January 1, 2004

rehashing an old year

This could have been a rarity along the lines of flying pigs. It was intended to be a letter, of sorts. Not only that, it was to be disguised as a personal letter. It began with a version of this opening paragraph, and continued so:

I may be playing fast and loose with the term personal; this is a kind of form letter. But it’s a personal form letter individualized, if by nothing else, its seasonal nature. It is also very modern as it doesn’t make use of paper. It makes use of the electronic medium which, in truth, is another bit of fast and looseness. It is really another form of indolence along the lines of individualized form letters. Being electronic, no stamp licking is required and there is no need to hunt down a mailbox.

My laziness is not total, however. I did some research into what to put into a letter such as this. While there was no consensus among the people I asked, many responses favoured a year end cap. “Tell them what happened to you in 2003,” these people said.

It seemed a sensible idea. Unfortunately, as I found when I first attempted this, nothing happened.

Yes, 2003 was characterized by a disturbing void. It was distinguished by an absence of anything resembling “something.”

But you can’t let such things get you down. You need to examine them. I did. As with deciding what to put into my seasonal form letter, I did some research. It produced astounding results.

It turns out things did happen in 2003. However, at birth I was granted a memory commonly referred to as a “sieve.” It is not that it retains nothing but that it retains the irrelevant and discards the significant. Therefore, while I remember what I was eating when I first watched the DVD special edition of “Bull Durham,” I have completely forgotten the incident last February when I was taken prisoner during a home invasion by a group of Western independence Alberta feminist-terrorists. (Don’t worry, the RCMP tell me the affair ended peacefully, though I don’t recall this.)

I have since made inquiries and discovered some of the things that happened in 2003, at least in my world. I can’t, however, completely vouch for their veracity because of my poor memory. I am taking all this on faith though I question some of these.

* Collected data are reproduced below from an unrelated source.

Simulation summary

Formula  System  Method  Remark  O 1s binding energy shift without final-state effects, relative to the O average in the defect-free film [eV]  Initial-state oxygen 1s core-electron binding energy minus that of the same atom without the defect [eV]
amorphous InGaZnO4 (cooled at 270 K/ps)  O atom (bonded to 1 In, 1 Ga and 2 Zn; 2.98 Å from the defect) at an O vacancy holding two H (charge +2; as one H on metal and a hydroxyl; the missing O was bonded to 2 Ga and 1 Zn; nearest metals Ga at 1.8 Å, Zn at 1.9 Å, Ga at 2.4 Å, In at 2.8 Å and Zn at 3.6 Å)  r2SCAN  not checked against measurements; a learned potential made the glass; includes a lasting rearrangement of the glass; without the cell's charged background, about 0.2 eV higher per unit of positive charge; with the core hole its sign may differ  -0.05  -0.02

DFT results

formula, symmetry, theory, result
Hf3CoPt2Sn3, Imm2, r2SCAN, shear modulus μ 60 GPa; Young's modulus 159 GPa
W2P, P4/nmm, LDA, cell volume per atom 14.2 Å³/atom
First-principles data

compound; case; method; remark; ¹⁷O quadrupole coupling constant (C_Q) [MHz]
amorphous InGaZnO4 generated with a cooling rate of 270 K/ps; "O atom (bonded to 1 In and 2 Ga; 3.28 Å from the defect) at interstitial H (charge +1; as a hydroxyl; nearest metals Zn at 2.3 Å, Zn at 2.4 Å, Ga at 2.5 Å, Ga at 2.8 Å and In at 3.2 Å)"; HSE06 on r2SCAN geometries; "such values missed their lab check; a learned potential made the glass"; 5.74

DFT results

- monoclinic Sn3Ru5Mg2 (C2/m): derived from the RPA on formation and cohesion (on PBEsol's orbitals) formation energy per magnesium atom in the random phase approximation -0.94 eV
Computed values

When a Ga atom (bonded to 5 O; 3.58 Å from the defect) at an O vacancy holding one H (charge -1; as H on metal; the missing O was bonded to 3 Ga; nearest metals Ga at 1.3 Å, Ga at 1.6 Å, Ga at 2.6 Å, Ga at 3.5 Å and Ga at 3.5 Å) in amorphous Ga2O3 is calculated with DFT-r2SCAN (remark: not checked against measurements; a learned potential made the glass; metals trap two of the electrons, and in HSE06 such forms are almost never as stable as charge +1; without the cell's charged background, about 0.2 eV higher per unit of positive charge; with the core hole its sign may differ), the initial-state Ga 1s core-level binding energy shift relative to the Ga average in the defect-free film is -0.24 eV and the initial-state Ga 1s core-level binding energy shift relative to the same atom in the defect-free structure is -0.04 eV.
When a Ga atom (bonded to 4 O; 3.49 Å from the defect) at interstitial H (charge -1; as a hydroxyl; nearest metals Zn at 2.6 Å, In at 2.6 Å, In at 2.7 Å, Ga at 3.0 Å and In at 3.4 Å) in amorphous InGaZnO4 (cooled at 270 K/ps) is calculated with DFT-r2SCAN (remark: not checked against measurements; a learned potential made the glass; metals trap two of the electrons, and in HSE06 such forms are almost never as stable as charge +1; without the cell's charged background, about 0.2 eV higher per unit of positive charge; with the core hole its sign may differ), the initial-state Ga 1s core-level binding energy shift relative to the Ga average in the defect-free film is -0.19 eV and the initial-state Ga 1s core-level binding energy shift relative to the same atom in the defect-free structure is -0.10 eV.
crystal  system  method  remark  soft-mode frequency along a [cm-1]  soft-mode frequency along b [cm-1]  soft-mode frequency along c [cm-1]  soft-mode share of the ionic permittivity along a  soft-mode share of the ionic permittivity along b  soft-mode share of the ionic permittivity along c
perovskite-type SrTiO3  (111) film at +1% biaxial strain, space group Cc, pseudocubic axes a ≤ b ≤ c  LDA  the same calculation in r2SCAN+rVV10 missed its lab check; functionals disagree on how polar it is; the cell is polar, so this may be a frozen ferroelectric's response; r2SCAN+rVV10 missed a lab check of how strain shifts anatase's soft mode; omits the quantum motion that keeps real SrTiO3 non-polar  30  30  30  0.68  0.13  0.13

As with many, I did some travelling in 2003. I did not go terribly far afield. Except for one trip, I restricted my movements to Canada, particularly western Canada. So at varying times I was in: Calgary and Red Deer, as well as the environs of both Red Deer and Caroline, all in Alberta. I was in British Columbia, including several visits to Vancouver where I enjoy infuriating the locals by gazing goggle-eyed at the rising buildings and shiny downtown streets while saying in an awe-struck voice, “Gee, this is great! It’s just like being in Toronto!”

(Head gear is recommended if you choose to do something similar.)

I think I was in a few other places in B.C. I have a vague recollection of boats and rather steep snow-capped hills but this may be an image confused by the Paramount Pictures logo.

I also went to Seattle, which was green and lush and filled with amazing seafood. This was the best trip. I was even in a kayak on a great sweep of lake where water planes terrorized us by landing without regard for people or sailing craft that may have been there first. They dive-bombed us as if it were Pearl Harbour.

I just remembered: I spent some time in Ontario, in cottage country, the Lake Huron area. I was with relatives and friends and met an amiable dog named Murphy (named after the family name on my mother's side). This is probably my favourite place in the world.

Well, that was as far as I got with my 2003 rehash. I’ve never been very good at looking back and remembering things. Sometimes it feels as if nothing happened and perhaps this is the case. But I don’t think so.

I often run into friends who say, “Do you remember when we ...?” And I reply, in some amazement, “Oh yeah. We did that, didn’t we?”

So I can throw out any notion of ever doing personal memoirs. What could I write about if I can’t recall anything?

On the other hand, I could make it up as I often do. Fiction is much easier to write, at least for me, because you’re not straight-jacketed by facts.